DOEE officials have sought to downplay the significance of these changes. Director Richard Jackson argued during his agency’s budget hearing before Allen’s committee that it’s natural for the energy credit market to “fluctuate.” He added that the agency is currently “scouring our budget” to find “other funding sources” for things like the Green Bank. DOEE spokespeople weren’t able to describe those sources to LL as of press time.
“My analogy is this is like a marathon, not a sprint,” Jackson said of the agency’s overall approach toward this funding. “I just can’t go as hard in ’25. But I plan on going harder in the out years [of the budget] because we would have made the necessary adjustments to base operations in ’25, and hopefully we’ll have what we need to continue to go harder in ’26.”
Allen doesn’t make much of these arguments: “I think they’re trying to put the best spin possible on something that they probably don’t fundamentally agree with.” For instance, he says the city just got a $62.4 million grant from the feds to fund its “Solar for All” program, which is meant to support residential solar installations and is backed by much of the money Bowser is repurposing. But the federal money won’t arrive for some time, and it can’t pay for things like staffing costs to run the program, so Allen believes it’s a poor replacement for local dollars.
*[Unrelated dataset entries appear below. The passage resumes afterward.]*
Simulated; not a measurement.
{"formula": "LaRh", "space_group": "Cmcm", "property": "orbital make-up of the electronic states", "method": {"name": "r²SCAN, with Löwdin's projections of the states", "program": "our DFT code", "known_error": "In our tests on 61 crystals, our DFT code and VASP agreed within 0.05 eV on a centre and 1 point on a share nine times in ten, but another choice of orbitals often changes a share by 10 to 60% of itself, and typically moves a centre by 0.1 eV, or by 0.3 for an early metal's d and 0.7 for a metal's p."}, "notes": ["Our DFT code projects the states on free atoms' orbitals, made orthogonal by Löwdin's method, and our own script averages over energy, so counts and shares are approximate.", "A shell's centre is the mean energy of the middle 80% of its filled states, over all its element's atoms, and its marks are the means around their 10% and 90% points. Its count includes its share of the bonds, so a formally empty shell has one too.", "Energies are from the Fermi level, and states are counted down to −12 eV, or −17 for La 5d. A shell may have gaps between its marks, so its centre is a mean and needn't be a level. Weight in a distant band can pull a mark far out, and the centre too.", "Densities of states are of both spins, and are converged to about 5%, except beside narrow peaks and in dips. Those at the Fermi level are averaged over about 0.1 eV, so beside a steep edge they take in its tail.", "The rest of the states lies in shells that aren't named, such as most elements' outer s, or in no orbital, as between the atoms. Most metals' empty p shells aren't projected on, so their neighbours' counts and shares take in part of that weight.", "The d shell of La is wide enough to take in part of the neighbours' states, so its weight in the filled states and at the Fermi level can be too high.", "The f shell of La is empty in the free atom, so its count is mixed in from other states, and its weight in the filled states and at the Fermi level depends much on the projection."], "structure": {"cell": {"a": 3.972, "b": 11.518, "c": 4.13}, "sites": [["La", "4c", 0, 0.1383, 0.25], ["Rh", "4c", 0, 0.4118, 0.25]], "relaxed_in": "r²SCAN", "starting_structure": "a calculated one from the Materials Project"}, "values": {"filled_shells": {"La 5d": {"electrons_per_atom": 2.1, "centre_eV": -2.07, "lower_mark_eV": -3.6, "upper_mark_eV": -0.5}, "La 4f": {"electrons_per_atom": 0.2, "centre_eV": -1.65, "lower_mark_eV": -2.9, "upper_mark_eV": -0.5}, "Rh 4d": {"electrons_per_atom": 8.4, "centre_eV": -2.06, "lower_mark_eV": -3.1, "upper_mark_eV": -1.0}}, "states_at_the_fermi_level_per_eV_per_atom": 0.34, "mean_states_per_eV_per_atom_in_ranges_from_the_fermi_level": {"−1.5 to 0 eV": 1.26, "−0.3 to 0 eV": 0.53, "0 to 0.3 eV": 0.29, "0 to 1.5 eV": 0.61}, "shares_at_the_fermi_level_percent": {"La 5d": 46, "Rh 4d": 23, "La 4f": 5, "the rest": 26}, "states_at_the_fermi_level_per_eV_per_atom_of_its_element": {"La 5d": 0.31, "La 4f": 0.031, "Rh 4d": 0.16}}, "ground_state": {"method": "r²SCAN", "program": "our DFT code", "energy_above_hull_meV_per_atom": 43, "magnetic_order": "none"}, "notes_on_the_results": {"notes": ["Within 1.5 eV of the Fermi level the density of states, per eV and atom and averaged over about 0.1 eV, is highest (2.51) at −1.30 eV. Within 1.5 eV of the Fermi level it is lowest (0.28) at +0.10 eV.", "The remaining notes are on the crystal's structure and ground state.", "The crystal lies 43 meV per atom above another structure of this formula, one from Alexandria in space group P6_3/mmc."]}, "run_times": {"this_property": ["Our DFT code, r²SCAN single point with density of states (4 atoms, 900 k-points, 5,184-point k-mesh for the density of states): 10 s on 16 vCPUs (AMD EPYC)."]}}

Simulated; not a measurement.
{"formula": "Rb3NaMn2O8", "space_group": "P-3m1", "property": "electric field gradients and quadrupole couplings", "method": {"name": "r²SCAN+U (U = 1.7 eV on Mn)", "program": "dft", "known_error": "In our tests on 74 crystals, none a known magnet or with a U, 83 quadrupole couplings lay typically 10% from the measured ones, but small ones can be far off, and in four salts with nearly degenerate d orbitals Fe's Mössbauer splittings were mostly 1.6 to 3 times too large."}, "notes": ["The gradients are for atoms at rest. Vzz is the tensor's principal value of largest size. A coupling is the size of eQVzz/h, for the isotope's tabulated quadrupole moment Q (Stone, IAEA, INDC(NDS)-0833, 2021). A site's number counts its element's sites in the structure's order.", "The remaining notes are on the crystal's structure and ground state.", "In our tests on oxides, the gap in r²SCAN with a U missed measured ones by 0.5 eV on average, and was about as often too wide as too narrow.", "r²SCAN+U can choose the wrong magnetic order, or give one to a crystal that really has none."], "caution": "Some of these results are doubtful; see the notes after them.", "values": {"sites": {"Rb1": {"Vzz_1e21_V_per_m2": -4.38, "asymmetry": 0.22, "isotope": "87Rb", "quadrupole_coupling_size_MHz": 14.1, "highest_NQR_line_MHz": 7.12}, "Rb2": {"Vzz_1e21_V_per_m2": -1.7, "asymmetry": 0.37, "isotope": "87Rb", "quadrupole_coupling_size_MHz": 5.48, "highest_NQR_line_MHz": 2.8}, "Na": {"Vzz_1e21_V_per_m2": -0.33, "asymmetry": 0.2, "Vzz_axis": "along c", "isotope": "23Na", "quadrupole_coupling_size_MHz": 0.825, "highest_NQR_line_MHz": 0.415}, "Mn": {"Vzz_1e21_V_per_m2": 9.61, "asymmetry": 0.1, "isotope": "55Mn", "quadrupole_coupling_size_MHz": 76.7, "highest_NQR_line_MHz": 23.0}, "O1": {"Vzz_1e21_V_per_m2": -6.54, "asymmetry": 0.71, "isotope": "17O", "quadrupole_coupling_size_MHz": 4.05, "highest_NQR_line_MHz": 1.12}, "O2": {"Vzz_1e21_V_per_m2": 7.05, "asymmetry": 0.91, "isotope": "17O", "quadrupole_coupling_size_MHz": 4.36, "highest_NQR_line_MHz": 1.17}}}, "structure": {"cell": {"a": 5.929, "c": 7.76}, "sites": [["Rb", "1a", 0, 0, 0], ["Rb", "2d", "1/3", "2/3", 0.3334], ["Na", "1b", 0, 0, 0.5], ["Mn", "2d", "1/3", "2/3", 0.7678], ["O", "2d", "1/3", "2/3", 0.9761], ["O", "6i", 0.1832, 0.8168, 0.6924]], "relaxed_in": "r²SCAN+U (U = 1.7 eV on Mn)", "starting_structure": "a guess, made by putting other elements into another crystal's structure, and relaxing or resizing it with learned potentials"}, "ground_state": {"method": "r²SCAN+U", "program": "dft", "energy_above_hull_meV_per_atom": 14, "magnetic_order": "ferromagnetic", "kind_of_order_is_decided_in_this_method": false}, "notes_on_the_results": {"notes": ["The gradients are those of the magnetic state, whose order, uneven filling of the orbitals or slight distortion can give a site a gradient or an asymmetry that the structure's symmetry forbids. Where it makes a site's atoms differ, the largest is given. Vzz runs from −6.74 to +7.05 at O2. An NQR line leaves out the hyperfine field of that order, which would split it.", "Where the asymmetry is near 1, Vzz's sign and axis say little.", "The remaining notes are on the crystal's structure and ground state.", "The magnetic order is undecided, since the lowest states are too close to rank with confidence.", "The gap depends on the order: in r²SCAN+U and on the same k-points, another state, with opposed spins and no net moment, has a gap that is 0.08 eV wider.", "In its magnetic order, a distortion shifts atoms by up to 0.02 Å, which is averaged out in the structure that is given.", "The electrons with a U may settle in several states, and this is the lowest that a search found in this cell."]}, "run_times": {"this_property": ["r²SCAN+U single point with electric field gradients (14 atoms, 196 k-points, spin-polarised): 12 s on 16 vCPUs (AMD EPYC)."]}}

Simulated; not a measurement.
{"formula": "BaNi2Rh", "space_group": "Pmmn", "property": "Bader charges", "method": {"name": "r²SCAN, with Bader's analysis of the density", "program": "our DFT code", "known_error": "In our tests on over 100 crystals, our DFT code's and VASP's mean charges of an element differed by 0.01 e in the median, and by about 0.3 e at most, in perchlorates, where our DFT code's match a calculation with all the electrons."}, "notes": ["A Bader charge is not an oxidation state: in a salt it's usually smaller, and in an alloy it also counts how the atoms share the space.", "Our own script averages the atoms' charges, and gives any maximum of the density on a bond between two like atoms of a non-metal or metalloid to those atoms.", "Electrons between the atoms, as in an electride, count as an atom's unless the density has a maximum there."], "caution": "The crystal's structure or ground state is in some doubt; see the notes after the results.", "values": {"mean_charges_e": {"Ba": 1.22, "Ni": -0.26, "Rh": -0.7}, "mean_basin_volumes_Å3": {"Ba": 28.1, "Ni": 15.8, "Rh": 23.0}}, "structure": {"origin_choice": 2, "cell": {"a": 4.2, "b": 6.913, "c": 5.701}, "sites": [["Ba", "2a", 0.25, 0.25, 0.0981], ["Ni", "4e", 0.25, 0.0698, 0.5761], ["Rh", "2b", 0.25, 0.75, 0.4143]], "relaxed_in": "r²SCAN", "starting_structure": "a calculated one from the Alexandria database"}, "ground_state": {"method": "r²SCAN", "program": "our DFT code", "energy_above_hull_meV_per_atom": 58, "magnetic_order": "none", "kind_of_order_is_decided_in_this_method": false}, "notes_on_the_results": {"notes": ["The remaining notes are on the crystal's structure and ground state.", "Another structure of this formula, one from Alexandria in space group R-3m, lies 12 meV per atom below the crystal.", "The magnetic order is undecided, since the lowest states are too close to rank with confidence."]}, "run_times": {"this_property": ["Our DFT code, r²SCAN single point with Bader charges (8 atoms, 480 k-points): 25 s on 4 vCPUs (AMD EPYC)."]}}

He’s now working to identify places where the city can pull away money and reverse Bowser’s changes. It will be difficult for him to tackle all of these issues at once—the REDF changes would require so much money to undo that it’s probably impossible to manage this year—but he appears to have Mendelson and several other lawmakers on board to help him try. It may be a much lighter lift to restore the $17 million in the SETF, specifically.
The Council chair has already pledged to devote most of his attention to reversing cuts to a fund delivering pay raises for early childhood educators, and he seems to have outmaneuvered CFO Glen Lee to make that happen. (Lee claimed the city needed to devote more than $200 million to its reserve funds in this budget, a move that Bowser says forced her to cut the child care funding.) How much money will be left over after he makes that change, and tries to deliver on his other promises to reverse cuts to public schools, is very much to be determined.
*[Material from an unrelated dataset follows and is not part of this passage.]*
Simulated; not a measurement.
{"formula": "Nb6WMn", "space_group": "I4/mmm", "property": "plasma frequency and Fermi velocity", "method": {"name": "r²SCAN", "program": "The DFT code and BoltzTraP2 26.3.1", "known_error": "In our tests on 28 metals, its plasma frequencies missed the measured ones by 13% in the median and were mostly too high, most of all in the magnets Fe and FeSn, at 1.7 and 2.6 times the measured."}, "notes": ["BoltzTraP2 interpolated the bands from 2276 irreducible k-points. The sums over the Fermi surface are at 300 K, without spin–orbit coupling, averaged over magnetic domains. The plasma frequency is Drude's, unscreened. All electrons are taken to have one mean free path λ, which isn't calculated. Correlations that make electrons heavier are left out.", "These are the figures of the magnetic order that is given, and can change much with that order.", "The remaining notes are on the crystal's structure and ground state.", "r²SCAN can give a metal moments that are too large, or that the real one lacks, and can choose the wrong order."], "values": {"plasma_frequency_eV": 5.01, "rms_fermi_velocity_1e5_m_per_s": 4.09, "resistivity_times_mean_free_path_1e-16_ohm_m2": 8.64, "lowest_plasma_frequency_eV": 3.98, "highest_plasma_frequency_eV": 5.45, "resistivity_times_mean_free_path_along_best_axis_1e-16_ohm_m2": 7.33, "resistivity_times_mean_free_path_along_worst_axis_1e-16_ohm_m2": 13.4}, "structure": {"cell": {"a": 4.598, "c": 12.939}, "sites": [["Nb", "4e", 0, 0, 0.2513], ["Nb", "8g", 0, 0.5, 0.1221], ["W", "2a", 0, 0, 0], ["Mn", "2b", 0, 0, 0.5]], "relaxed_in": "r²SCAN", "starting_structure": "a calculated one from the Alexandria database"}, "ground_state": {"method": "r²SCAN", "program": "dft", "energy_above_hull_meV_per_atom": 53, "magnetic_order": "antiferromagnetic"}, "notes_on_the_results": {"notes": ["The plasma frequency is 5.45 eV in the ab plane and 3.98 along c, with a root mean square of 5.01. On their own k-mesh, these sums have 0.98 states per eV and atom at the Fermi level.", "The resistivity times λ is 7.33 × 10⁻¹⁶ Ω m² in the ab plane and 13.4 along c, with a harmonic mean of 8.64."]}, "run_times": {"this_property": ["r²SCAN single point with band energies, 15 runs (16 atoms, 320 k-points, spin-polarised): from 37 s (bands at 60 k-points) to 1.7 min (bands at 320 k-points) on 16 vCPUs (AMD EPYC), summing to 17 min.", "BoltzTraP2, band interpolation and Boltzmann transport, 5 runs (16 atoms): from 9 s (26 bands, 60 irreducible k-points) to 58 s (30 bands, 2,276 irreducible k-points) on 4 vCPUs (AMD EPYC), summing to 1.7 min.", "Together these used 4.7 vCPU-hours."]}}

“I anticipate we’ll be doing everything we can to try to [restore the money],” Mendelson told reporters Monday. “And it’s definitely high on my list. If Councilmember Allen is able to find the money, I expect I’ll be fully supportive of that.”
Allen wouldn’t get specific on where the money may come from just yet—Council committees will release their markups of the budget over the next few weeks, then it will be up to Mendelson to craft a final version of plan before the end of the month. But one potential solution could be tacking another small fee onto utility bills, as much as Bowser may dislike that. Neither Mendelson nor Allen would commit to such a plan just yet.
“We will look at every option available,” Allen says. “Because we know the cost of inaction is pretty steep.”